Diminuendo uses Effect’s Layer system for dependency injection. Every service is a Context.Tag with a corresponding Live implementation. No service imports another service directly — dependencies flow through the Layer graph, making them explicit, testable, and replaceable. The composition is defined in src/main.ts:
AppConfigLive (environment variables)
  |
  +--> TenantDbPoolLive    (SQLite connection pool)
  |
  +--> ConfigProvidedLayers (13 services that depend on AppConfig + TenantDbPool)
  |      SessionRegistryService, ProjectRegistryService, PodiumClient,
  |      AuthService, WorkerManager, EnsembleClient, MembershipService,
  |      TurnTracker, CredentialService, InvitationService, AuditService,
  |      FileStorageService, SkillService, UserPreferencesService
  |
  +--> BillingLayer         (depends on ConfigProvidedLayers)
  +--> ThreadNamingLayer    (depends on ConfigProvidedLayers + Broadcaster)
  +--> AutomationStoreLayer
  +--> SessionRuntimeLayer  (Podium + Broadcaster + Worker + AppConfig)
  +--> AutomationEngineLayer (6 sub-layer dependencies)
  |
  +--> RouterDeps = merge(all of the above)
  |      |
  |      +--> RouterLayer (MessageRouterLive -- the central dispatch)
  |
  +--> AppLayer = merge(everything)
         |
         +--> program (startServer + stale recovery + automation + shutdown)
                |
                +--> Effect.provide(AppLayer)
                +--> Effect.provide(LoggerLive)
If a layer requires a dependency that is not provided, the Effect compiler rejects it at build time.

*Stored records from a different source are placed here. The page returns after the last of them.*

RuCoAl<sub>2</sub> [P2<sub>1</sub>, monoclinic], -1.5% biaxial strain in the (100) plane by PET-OMAD-S (machine-learned potential) → atomic volume 12.5 A^3/atom
Ni<sub>3</sub>Al<sub>4</sub> [C2/m, monoclinic], -0.5% uniaxial strain along [010] by GGA-PBEsol → atomic volume 14.0 A^3/atom
WMoB<sub>4</sub> [P-3m1, trigonal], +2.4% biaxial strain in the (0001) plane by GGA-PBEsol → atomic volume 9.4 A^3/atom
Cr4GaSiC2 [P-6m2] by PET-OMat-S (machine-learned potential) → atomic volume 10.9 A^3/atom
Mg<sub>3</sub>ZnCd<sub>2</sub>S<sub>3</sub>Se<sub>3</sub> [Cm, monoclinic], +1.5% uniaxial strain along [010] by r²SCAN → atomic volume 24.7 A^3/atom
CsCl-type MgPd by SCAN → atomic volume 15.3 A^3/atom [experiment: volume = 15.78 Å³/atom (diffraction)]
Al<sub>4</sub>PNS<sub>3</sub> [P-6m2, hexagonal] by r²SCAN → atomic volume 16.8 A^3/atom
LiZn<sub>2</sub>O<sub>3</sub> [C2/c, monoclinic], -1.6% uniaxial strain along [010] by r²SCAN → atomic volume 9.1 A^3/atom
ScYAl2O6 [P4/mmm] by SevenNet-l3i5 (machine-learned potential) → atomic volume 10.0 A^3/atom
Ta<sub>2</sub>VMoP<sub>4</sub> [Pm, monoclinic], -1% uniaxial strain along [010] by GGA-PBE → atomic volume 15.1 A^3/atom
SrSb<sub>2</sub>Fe<sub>2</sub>O<sub>7</sub> [R32, rhombohedral] by PBE+U → atomic volume 18.0 A^3/atom
SiGe<sub>2</sub>N<sub>4</sub> [P2<sub>1</sub>/m, monoclinic], +0.5% biaxial strain in the (001) plane by r²SCAN → atomic volume 11.7 A^3/atom
CoCu<sub>3</sub> [Pmmm, orthorhombic], +1% biaxial strain in the (001) plane by SevenNet-l3i5 (machine-learned potential) → atomic volume 11.7 A^3/atom
tantalum monophosphide (TaP) [P-6m2, hexagonal], -2.25% biaxial strain in the (11-20) plane by r²SCAN → atomic volume 15.4 A^3/atom
Sb<sub>4</sub>Ga<sub>4</sub>P<sub>5</sub>As<sub>3</sub> [Cm, monoclinic] by GGA-PBE → atomic volume 25.4 A^3/atom
SnSi2Ge3 [P3m1], at 1 GPa by PET-MAD-S 1.6 (machine-learned potential) → atomic volume 23.4 A^3/atom
GeC<sub>3</sub> [P-6m2, hexagonal] by PET-OMat-S+D3(BJ) (machine-learned potential) → atomic volume 12.7 A^3/atom
SrCaSn2O6 [Fm-3m] by GGA-PBEsol → atomic volume 13.1 A^3/atom
BST 50/50 (BaSrTi<sub>2</sub>O<sub>6</sub>) [Cm, monoclinic], -3% biaxial strain in the (001) plane by rigid-ion Morse (force field) (remark: doubtful) → atomic volume 12.1 A^3/atom
Rb<sub>4</sub>GaTaF<sub>12</sub> [P-3m1, trigonal] by GGA-PBEsol → atomic volume 17.7 A^3/atom
Hf<sub>3</sub>Si<sub>3</sub>N<sub>8</sub> [P-6, hexagonal] by MACE-MPA-0 (machine-learned potential) → atomic volume 13.4 A^3/atom
Fe<sub>6</sub>PtNi [P-6m2, hexagonal] by EAM (force field) → atomic volume 11.6 A^3/atom
LiNiO<sub>6</sub>Cl [P312, trigonal], +1% biaxial strain in the (11-20) plane by GGA-PBE → atomic volume 10.1 A^3/atom
AlGa2N3 [Cmc21], +3.6% uniaxial strain along [010] by GGA-PBEsol → atomic volume 11.3 A^3/atom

crystal	symmetry	case	theory	remark	result
GaN	-	nitrogen vacancy, charge 0, spin 1/2, about Cs symmetry, nucleus: N with 4 Ga at 1.94 to 1.95 Å, 1.95 Å from the atom with the most spin	DFT-HSE06	-	principal component of A(¹⁴N) with the smallest absolute value 28.0 MHz; intermediate-magnitude principal value of the ¹⁴N hyperfine tensor 28.1 MHz; largest-magnitude principal value of the ¹⁴N hyperfine tensor 36.9 MHz; core-polarization correction to the ¹⁴N Fermi-contact hyperfine coupling -2.49 MHz
amorphous HfO2 film surface with an areal OH density of 6.7/nm²	-	reaction [C4H9S]* + Hf(MeCp)2Me2 → Me* + [C4H9S]Hf(MeCp)2Me (Hf(MeCp)2Me2 = dimethylbis(methylcyclopentadienyl)hafnium) at a full inhibitor layer of butanethiol (bound by BuSH + OH* → C4H9S* + H2O; 3.3 per nm²), 1.19 nm² supercell, gas pressure 10 Pa	transition-state theory on ωB97M-V//r2SCAN+rVV10	not checked against measurements; an unconfirmed saddle; in the adsorbed product the ligand only bridges to the surface; one patch of a glass that a learned potential made; the separated products may be too high; with estimated vibrations	log10 of the net turnover frequency in s⁻¹ at 150 °C, neglecting competing reactions -8.5; log10 of the net turnover frequency in s⁻¹ at 250 °C, neglecting competing reactions -7.6; log10 of the net turnover frequency in s⁻¹ at 350 °C, neglecting competing reactions -6.9
amorphous InGaZnO4 generated with a cooling rate of 3 K/ps	-	O atom (bonded to 1 In and 3 Zn; 2.96 Å from the defect) at an O vacancy (charge 0; the missing O was bonded to 3 In; nearest metals In at 1.9 Å, In at 2.0 Å, In at 2.1 Å, Zn at 2.9 Å and Ga at 3.4 Å)	DFT-r2SCAN	such values missed their lab check; a learned potential made the glass	¹⁷O quadrupole coupling C_Q (eQV_zz/h) -2.68 MHz; EFG asymmetry parameter η 0.82
Hf(SiH3)3⁻ formation through loss of neutral SiH3 in DEA to gaseous Hf(SiH3)4	-	-	ωB97M-V//ωB97X-D3(BJ)	not checked against measurements; a ground state's spin is unsure; spin-contaminated	Eth (thermochemical, 0 K) 0.83 eV
process IrCl(CO)(g) + e⁻ → Ir(CO)(g) + Cl⁺(g) + 2e⁻	-	-	PBE0-D3(BJ)//ωB97X-D3(BJ)	not checked against measurements	Eth (thermochemical, 0 K) 16.48 eV
diamond cubic Si	Fd-3m	interstitial Hf, in the lowest form on its migration path	DFT-PBEsol	the same calculation in r2SCAN missed its lab check	defect relaxation volume in charge state +1 at EF = E_VBM 12.2 Å^3; Ω_rel for q = +1 with EF at the conduction-band minimum 9.2 Å^3
a free-standing (001) film of 2 cation layers cut from polar orthorhombic (Pca21) ZrO2	-	polar axis c, with 2 H2O taken up on each face per 27 Å² cell, faces named by its polarization as cut	HSE06 on r2SCAN+rVV10 geometries	not checked against measurements	bulk energy of the parent phase with respect to monoclinic P21/c bulk 62.7 meV per cation
CH3C(O)2CHC(CH3)O adsorbed on the Ru(0001) surface	-	-	rev-vdW-DF2	-	Bader net charge Q_ads -1.29 e; ΔΦ_ads at an area of 1.02 nm² per adsorbate -0.61 eV; highest harmonic vibrational frequency of the adsorbate 3047 1/cm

The entire dependency graph is statically verified before a single byte of runtime work occurs.

Data Flow

The complete path of a client message through the gateway:
1

Wire

Client sends JSON over WebSocket. Bun.serve receives raw bytes and invokes the message() handler.
2

Validation

The raw string is parsed as JSON, then validated against ClientMessage using Schema.decodeUnknownEither. Invalid messages are rejected with an error event — they never reach business logic.
3

Authentication Check

The server verifies that the connection has completed authentication (the authenticated flag on WsData). Unauthenticated connections can only send authenticate messages.
4

Rate Limiting

A per-connection sliding window rate limiter checks whether the client has exceeded 60 messages per 10-second window. Rate-limited messages are rejected with RATE_LIMITED.
5

Routing

MessageRouter.route(identity, message) dispatches to the appropriate handler based on message.type. The router returns a RouteResult: either respond (send to this client), broadcast (publish to session topic), or none (no response needed).
6

Execution

The handler performs its work — querying the registry, creating a Podium connection, reserving billing credits, writing to SQLite, or forwarding to an upstream service.
7

Response

For respond results, the event is sent directly to the requesting client. For session-mutating operations (create, archive, delete, rename), the event is also broadcast to the tenant topic so other clients can update their session lists.
8

Streaming

For run_turn, the response is broadcast — all events from the agent are streamed to the session topic via the Broadcaster. The startEventStreamFiber consumes the Podium event stream, maps each event through PodiumEventMapper, publishes to the session topic, persists important events to SQLite, and dispatches to specialized event handlers for state management.

Per-Tenant Isolation

Diminuendo enforces tenant isolation at three levels, each independent of the others:
  1. Authentication — every JWT contains a tenant_id claim. The gateway extracts this during authentication and attaches it to the connection’s identity. All subsequent operations are scoped to this tenant.
  2. Storage — each tenant has its own SQLite registry database at data/tenants/{tenantId}/registry.db. Session databases are stored at data/sessions/{sessionId}/session.db. A session can only be accessed by providing a sessionId that exists in the requesting tenant’s registry.
  3. Pub/Sub — topic subscriptions are namespaced by tenant. A client authenticated as tenant acme subscribes to tenant:acme:sessions; it will never receive events intended for tenant globex. The topic namespace is the third wall of the isolation boundary.
The sessionId is a UUID, so guessing a valid session ID across tenants is computationally infeasible. However, the gateway does not rely on this obscurity — it performs an explicit tenant ownership check on every session access.